One of the biggest challenges businesses face is the sheer volume of information being generated that must be distilled, organized, and synthesized. According to a study, 79% of risk professionals reported that a significant risk management challenge is keeping up with the speed of digital transformations. In the future, traditional methods of managing and mitigating risk will lag behind. Agarwal uses AI to, bring multiple information streams together, and uses algorithms to triangulate events and determine actions. The tech behind generative AI is getting more sophisticated by the day, and may likely be the only way to keep up in a world where the risks are becoming increasingly diverse and unpredictable. Still, less than 40% of executives are consulting with risk professionals early in their business development process.

“A lot of what we do in risk and regulation is parsing words,” said Agarwal. “It’s taking a set of words and putting it through a lot of different processes and turning them into obligations.” This is what some companies pay millions of dollars for paralegals to do, but generative AI can now do the same thing in a matter of seconds.

In many businesses there are a lot of manual processes, like IT support or call centers, that require repetitive tasks. Automating them can make the business more efficient, and frees up employees for higher value work. The entire risk domain, said Agarwal, is about quality and identifying risk. While people do risk and regulatory work well, they also make mistakes. “Machines make mistakes too, but they make a lot fewer of them,” he said.

Today, companies spend about 6-10% of revenue on risk and compliance. Agarwal thinks that Risk Link, a new platform as a service from PwC, can help cut that in half, while improving the rate of compliance and reducing fines for non-compliance. Companies that are trying to start a new avenue of business or roll out a new drug, for example, need to have curated data for regulations, risks, and processing controls in order to do that quickly and safely. To create Risk Link, PwC collaborated with CUBE, a company that consolidates legal, risk, and compliance information.
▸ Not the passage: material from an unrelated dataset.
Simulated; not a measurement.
{"formula": "UNbB4", "space_group": "P6/mmm", "property": "relaxed structure and formation energy", "method": {"name": "r²SCAN", "program": "dft", "known_error": "On compounds of Pa to Cm in our tests, with or without rVV10, it missed over 50 measured formation enthalpies by 0.07 to 0.08 eV per atom and 147 volumes by 2.2% on average. Its competing phases and elements may have used any of our builds. Put on one zero, their energies agreed within 0.13 meV per atom in nine of ten, but about one magnetic run in fifty ended in another state."}, "notes": ["A learned potential took the relaxation's first steps, and DFT finished it. No distortion of lower symmetry was looked for, except any that an order of spins or orbitals brings, so the crystal may be unstable against one.", "The values with spin–orbit coupling rest on a further run, with no atom moved and the spins started along c. All the others leave it out. With Pa to Cm we haven't tested the coupling's effect on the formation energy against measurement, and it can differ much between functionals and between programs.", "The hull is built from a list of measured and predicted phases of these elements, in the same method. Most of those were relaxed by a learned potential and then loosely by DFT, which in a few left the potential's cell as it was.", "In our tests the cohesive energies of 22 transition metals missed by 0.4 eV per atom on average, and a compound carries its elements' errors in proportion.", "In our tests the cohesive energies of Th to Cm missed by up to 1 eV per atom.", "The states at the Fermi level are averaged over about 0.1 eV.", "Our list of phases has no other structure of this formula, so none was compared.", "A partly filled 5f shell has several states in r²SCAN, and a calculation can end in one that is up to 0.1 eV per atom above the lowest, with another gap and another ranking of the magnetic orders. In our tests, r²SCAN's volumes for metals with moments on uranium ran from 4% too small to 7% too large.", "The moments on uranium are the spins alone, without the orbital moment, which opposes the spin and is usually as large or larger. The real moments on uranium, and their order, may be quite different, and in many such metals they vanish.", "Uranium has no stable isotope, so this crystal is radioactive.", "DFT can miss strong correlation in the 5f bands of uranium, so the real states at the Fermi level may be quite different.", "r²SCAN can give a metal moments that are too large, or that the real one lacks, and can choose the wrong order."], "caution": "Some of these results are doubtful; see the notes after them.", "values": {"formation_energy_eV_per_atom": -0.781, "energy_above_hull_meV_per_atom": 0, "cohesive_energy_eV_per_atom": 6.89, "band_gap_eV": 0.0, "states_at_fermi_level_per_eV_per_atom": 0.37, "unenhanced_sommerfeld_coefficient_mJ_per_K2_per_mol_of_atoms": 0.88, "density_g_per_cm3": 10.18, "volume_Å3_per_atom": 10.17, "magnetic_order": "antiferromagnetic", "kind_of_order_is_decided_in_this_method": false, "net_moment_μB_per_formula_unit": 0.0, "formation_energy_with_spin_orbit_eV_per_atom": -0.796, "band_gap_with_spin_orbit_eV": 0.0, "states_at_fermi_level_with_spin_orbit_per_eV_per_atom": 0.35, "dimensions_of_bonding": 3, "is_polar": false, "nearest_neighbours_Å": {"B–B": 1.78, "Nb–B": 2.45, "U–B": 2.69}, "neighbours": {"U": "12 B at 2.69 Å, 6 U at 3.09 Å and 2 Nb at 3.69 Å", "Nb": "12 B at 2.45 Å, 6 Nb at 3.09 Å and 2 U at 3.69 Å", "B": "3 B at 1.78 Å, 3 Nb at 2.45 Å and 3 U at 2.69 Å"}, "lowest_mixture_of_other_formulas": [{"formula": "UNb2B6", "space_group": "P6/mmm", "share_of_atoms": 0.75, "formation_energy_eV_per_atom": -0.779, "structure_is_from": "our own calculations"}, {"formula": "UB2", "space_group": "P6/mmm", "share_of_atoms": 0.25, "formation_energy_eV_per_atom": -0.597, "structure_is_from": "the Materials Project"}], "energy_above_that_mixture_meV_per_atom": -47}, "structure": {"cell": {"a": 3.088, "c": 7.389}, "sites": [["U", "1a", 0, 0, 0], ["Nb", "1b", 0, 0, 0.5], ["B", "4h", "1/3", "2/3", 0.2727]], "relaxed_in": "r²SCAN", "before_relaxation": {"source": "a calculated one, made by putting other elements into a structure from the Materials Project or the Crystallography Open Database and relaxing it with the learned potential PET-OMat", "space_group": "P6/mmm", "cell": {"a": 3.067, "c": 7.433}, "sites": [["U", "1a", 0, 0, 0], ["Nb", "1b", 0, 0, 0.5], ["B", "4h", "1/3", "2/3", 0.27]]}}, "notes_on_the_results": {"notes": ["The formation energy is relative to α-U, bcc Nb and α-rhombohedral B.", "The relaxed crystal is itself among the listed phases, one built by analogy with a form of ZrNbB₄.", "The magnetic order is undecided, since the lowest states are too close to rank with confidence."]}, "run_times": {"relaxation_and_ground_state": ["The learned potential PET-OMat, first guess at the structure, which DFT may not use (6 atoms): 11 s on 4 vCPUs (AMD EPYC).", "r²SCAN single point, 9 runs: from 6 s (6 atoms, 192 k-points, spin-polarised) to 18 s (12 atoms, 360 k-points, spin-polarised, light settings) on 4 vCPUs (Intel Xeon), summing to 95 s.", "r²SCAN single point, 6 runs (spin-polarised): from 6 s to 15 s (both of those: 24 atoms, 180 k-points, light settings) on 16 vCPUs, summing to 62 s.", "r²SCAN relaxation (6 atoms, 720 k-points, spin-polarised, 6 steps): 41 s on 4 vCPUs (Intel Xeon).", "r²SCAN single point with band energies (12 atoms, 1,024 k-points, bands at 164 k-points, spin-polarised): 12 s on 16 vCPUs (Intel Xeon).", "r²SCAN single point with density of states (12 atoms, 200 k-points, 1,600-point k-mesh for the density of states, spin-polarised): 12 s on 16 vCPUs (Intel Xeon).", "r²SCAN+SOC single point with density of states (12 atoms, 200 k-points, 1,600-point k-mesh for the density of states): 31 s on 16 vCPUs (Intel Xeon).", "Together these used 41 vCPU-minutes."]}}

“The driving force behind CUBE stems from a major issue that the market has faced since 2008: the overwhelming pace of regulatory changes surpasses the ability of traditional solutions,” said Ben Richmond, CEO and Founder of CUBE. “We’ve harnessed the power of AI and a data-driven strategy to enable firms to transform the way they meet regulatory obligations.”

The platform has more than 100,000 regulations, processes, risks and controls in sectors from finance to cyber to ESG, all accessible through generative AI. Risk Link offers a personalized dashboard that shows employees risk and compliance information all in one place. This can help businesses keep up with regulatory challenges and changes in real time, and automatically maps new regulations to existing protocols. Risk Link provides a 360-degree view of risk by uncovering insights, producing detailed reports, and creating visual reports. By using AI to connect the dots and direct human attention to the right places, these tools can help businesses run more efficiently and help leaders make more confident and informed decisions.